Task statement =
Going through the data below, copy out each line where the word "lowest" shows up.

Collected data entries =
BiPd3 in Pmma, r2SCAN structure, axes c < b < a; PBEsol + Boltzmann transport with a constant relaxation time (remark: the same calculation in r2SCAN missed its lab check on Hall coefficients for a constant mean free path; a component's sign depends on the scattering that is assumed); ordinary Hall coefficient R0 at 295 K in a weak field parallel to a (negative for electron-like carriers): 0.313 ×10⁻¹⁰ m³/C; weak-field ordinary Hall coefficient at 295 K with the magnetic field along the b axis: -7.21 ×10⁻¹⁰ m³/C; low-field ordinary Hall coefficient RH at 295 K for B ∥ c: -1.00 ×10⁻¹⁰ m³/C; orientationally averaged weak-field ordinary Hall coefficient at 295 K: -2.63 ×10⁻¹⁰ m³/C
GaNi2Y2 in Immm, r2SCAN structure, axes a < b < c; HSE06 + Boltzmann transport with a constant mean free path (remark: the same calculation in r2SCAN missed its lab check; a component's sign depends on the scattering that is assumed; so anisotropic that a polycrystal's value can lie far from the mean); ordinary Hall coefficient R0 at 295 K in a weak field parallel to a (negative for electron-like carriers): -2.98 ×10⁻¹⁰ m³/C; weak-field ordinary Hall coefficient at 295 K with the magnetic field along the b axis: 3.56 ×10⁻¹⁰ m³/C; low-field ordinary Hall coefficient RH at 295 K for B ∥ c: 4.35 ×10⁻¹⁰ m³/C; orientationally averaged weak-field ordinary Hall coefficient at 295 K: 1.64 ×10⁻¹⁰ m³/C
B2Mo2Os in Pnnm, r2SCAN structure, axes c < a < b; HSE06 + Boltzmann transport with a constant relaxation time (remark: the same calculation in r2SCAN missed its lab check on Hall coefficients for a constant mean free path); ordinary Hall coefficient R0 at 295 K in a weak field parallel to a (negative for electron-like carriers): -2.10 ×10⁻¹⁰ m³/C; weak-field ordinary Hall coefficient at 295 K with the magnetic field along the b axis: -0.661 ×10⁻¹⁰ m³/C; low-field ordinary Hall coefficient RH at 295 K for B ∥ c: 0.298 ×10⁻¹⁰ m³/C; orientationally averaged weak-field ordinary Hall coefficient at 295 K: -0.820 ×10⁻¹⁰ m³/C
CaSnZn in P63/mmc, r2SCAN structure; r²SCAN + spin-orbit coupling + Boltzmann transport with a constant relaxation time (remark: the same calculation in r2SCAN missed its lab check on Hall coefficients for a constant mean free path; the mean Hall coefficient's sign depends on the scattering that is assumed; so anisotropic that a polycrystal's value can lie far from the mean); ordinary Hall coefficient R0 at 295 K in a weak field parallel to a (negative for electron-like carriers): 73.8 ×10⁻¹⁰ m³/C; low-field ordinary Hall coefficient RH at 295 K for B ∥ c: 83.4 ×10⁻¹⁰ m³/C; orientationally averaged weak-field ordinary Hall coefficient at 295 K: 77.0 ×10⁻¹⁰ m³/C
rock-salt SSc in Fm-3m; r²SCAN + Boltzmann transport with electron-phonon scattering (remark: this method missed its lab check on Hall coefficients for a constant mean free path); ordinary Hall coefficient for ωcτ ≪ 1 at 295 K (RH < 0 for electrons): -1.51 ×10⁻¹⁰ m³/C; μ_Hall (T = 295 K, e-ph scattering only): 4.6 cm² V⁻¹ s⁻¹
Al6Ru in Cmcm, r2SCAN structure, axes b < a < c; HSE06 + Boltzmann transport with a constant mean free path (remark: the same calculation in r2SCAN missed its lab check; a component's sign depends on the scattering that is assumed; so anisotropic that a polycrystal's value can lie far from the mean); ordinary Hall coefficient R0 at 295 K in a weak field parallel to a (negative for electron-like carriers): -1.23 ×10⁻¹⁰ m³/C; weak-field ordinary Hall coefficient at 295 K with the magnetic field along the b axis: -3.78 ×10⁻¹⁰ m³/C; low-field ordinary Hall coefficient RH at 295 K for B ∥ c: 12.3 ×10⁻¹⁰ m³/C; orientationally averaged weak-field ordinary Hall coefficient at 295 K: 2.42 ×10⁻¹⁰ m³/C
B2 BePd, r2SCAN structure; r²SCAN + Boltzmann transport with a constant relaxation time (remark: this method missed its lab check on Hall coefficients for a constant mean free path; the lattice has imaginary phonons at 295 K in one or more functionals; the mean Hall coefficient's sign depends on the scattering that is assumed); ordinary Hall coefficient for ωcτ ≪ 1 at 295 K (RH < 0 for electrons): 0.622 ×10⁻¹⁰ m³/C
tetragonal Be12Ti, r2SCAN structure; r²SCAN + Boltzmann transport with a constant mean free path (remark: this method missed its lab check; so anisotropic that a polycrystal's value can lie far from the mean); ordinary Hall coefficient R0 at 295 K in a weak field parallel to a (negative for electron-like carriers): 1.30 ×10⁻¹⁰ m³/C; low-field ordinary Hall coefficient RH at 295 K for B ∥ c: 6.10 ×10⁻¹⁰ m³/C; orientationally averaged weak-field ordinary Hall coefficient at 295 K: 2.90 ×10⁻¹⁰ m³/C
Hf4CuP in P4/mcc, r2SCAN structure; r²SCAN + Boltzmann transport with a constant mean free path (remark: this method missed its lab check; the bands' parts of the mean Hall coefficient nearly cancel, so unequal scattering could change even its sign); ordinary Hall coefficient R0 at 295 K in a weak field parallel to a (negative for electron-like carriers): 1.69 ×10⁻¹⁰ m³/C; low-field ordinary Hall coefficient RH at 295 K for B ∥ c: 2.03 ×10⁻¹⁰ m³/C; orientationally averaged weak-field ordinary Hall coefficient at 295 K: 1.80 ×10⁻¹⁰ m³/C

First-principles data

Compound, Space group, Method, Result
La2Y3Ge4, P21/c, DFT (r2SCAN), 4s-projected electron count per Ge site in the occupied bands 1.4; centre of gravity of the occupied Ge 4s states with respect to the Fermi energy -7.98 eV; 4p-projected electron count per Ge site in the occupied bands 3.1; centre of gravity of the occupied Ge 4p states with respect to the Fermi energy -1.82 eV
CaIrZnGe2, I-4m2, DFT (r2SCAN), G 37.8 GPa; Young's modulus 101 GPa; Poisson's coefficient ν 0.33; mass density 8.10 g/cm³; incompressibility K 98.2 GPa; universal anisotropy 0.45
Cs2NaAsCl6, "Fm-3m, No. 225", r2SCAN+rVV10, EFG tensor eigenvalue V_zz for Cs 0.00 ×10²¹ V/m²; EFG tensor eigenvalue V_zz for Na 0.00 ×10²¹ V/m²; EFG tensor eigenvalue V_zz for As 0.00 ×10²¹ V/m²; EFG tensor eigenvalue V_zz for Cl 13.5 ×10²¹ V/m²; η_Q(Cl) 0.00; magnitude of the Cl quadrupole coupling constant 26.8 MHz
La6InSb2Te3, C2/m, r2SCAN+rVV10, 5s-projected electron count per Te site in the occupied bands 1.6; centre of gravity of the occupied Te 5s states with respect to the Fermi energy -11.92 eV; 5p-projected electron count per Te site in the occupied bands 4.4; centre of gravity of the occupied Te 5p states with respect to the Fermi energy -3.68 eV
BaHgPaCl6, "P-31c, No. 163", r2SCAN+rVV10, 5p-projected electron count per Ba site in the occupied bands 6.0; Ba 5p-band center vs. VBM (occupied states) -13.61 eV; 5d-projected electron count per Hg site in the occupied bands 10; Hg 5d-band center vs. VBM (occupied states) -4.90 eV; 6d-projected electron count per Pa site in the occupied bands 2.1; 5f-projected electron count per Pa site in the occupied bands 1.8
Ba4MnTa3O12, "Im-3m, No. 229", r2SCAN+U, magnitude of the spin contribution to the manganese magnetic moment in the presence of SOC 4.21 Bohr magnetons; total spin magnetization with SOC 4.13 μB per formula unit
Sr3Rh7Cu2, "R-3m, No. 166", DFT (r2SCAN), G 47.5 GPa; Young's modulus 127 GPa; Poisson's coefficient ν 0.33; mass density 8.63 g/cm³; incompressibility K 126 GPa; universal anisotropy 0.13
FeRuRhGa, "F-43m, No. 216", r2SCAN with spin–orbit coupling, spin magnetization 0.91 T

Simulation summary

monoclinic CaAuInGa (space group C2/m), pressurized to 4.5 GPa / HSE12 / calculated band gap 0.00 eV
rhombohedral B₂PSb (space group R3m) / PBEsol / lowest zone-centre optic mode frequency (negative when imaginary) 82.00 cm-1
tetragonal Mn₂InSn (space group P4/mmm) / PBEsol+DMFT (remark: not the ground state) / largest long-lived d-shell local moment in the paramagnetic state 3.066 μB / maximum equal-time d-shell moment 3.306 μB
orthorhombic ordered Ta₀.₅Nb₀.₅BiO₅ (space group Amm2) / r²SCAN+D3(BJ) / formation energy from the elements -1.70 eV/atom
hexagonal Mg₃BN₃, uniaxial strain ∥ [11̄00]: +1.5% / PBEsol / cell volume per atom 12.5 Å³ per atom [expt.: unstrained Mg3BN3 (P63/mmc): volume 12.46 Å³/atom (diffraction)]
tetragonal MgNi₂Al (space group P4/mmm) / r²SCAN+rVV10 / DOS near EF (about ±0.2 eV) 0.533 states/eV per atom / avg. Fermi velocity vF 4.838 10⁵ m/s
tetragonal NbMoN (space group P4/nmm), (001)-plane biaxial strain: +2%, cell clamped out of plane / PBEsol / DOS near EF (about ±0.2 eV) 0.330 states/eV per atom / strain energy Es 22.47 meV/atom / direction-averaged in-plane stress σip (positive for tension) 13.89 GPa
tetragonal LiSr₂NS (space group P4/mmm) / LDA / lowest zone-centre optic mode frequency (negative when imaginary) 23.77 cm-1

Task output =
rhombohedral B₂PSb (space group R3m) / PBEsol / lowest zone-centre optic mode frequency (negative when imaginary) 82.00 cm-1
tetragonal LiSr₂NS (space group P4/mmm) / LDA / lowest zone-centre optic mode frequency (negative when imaginary) 23.77 cm-1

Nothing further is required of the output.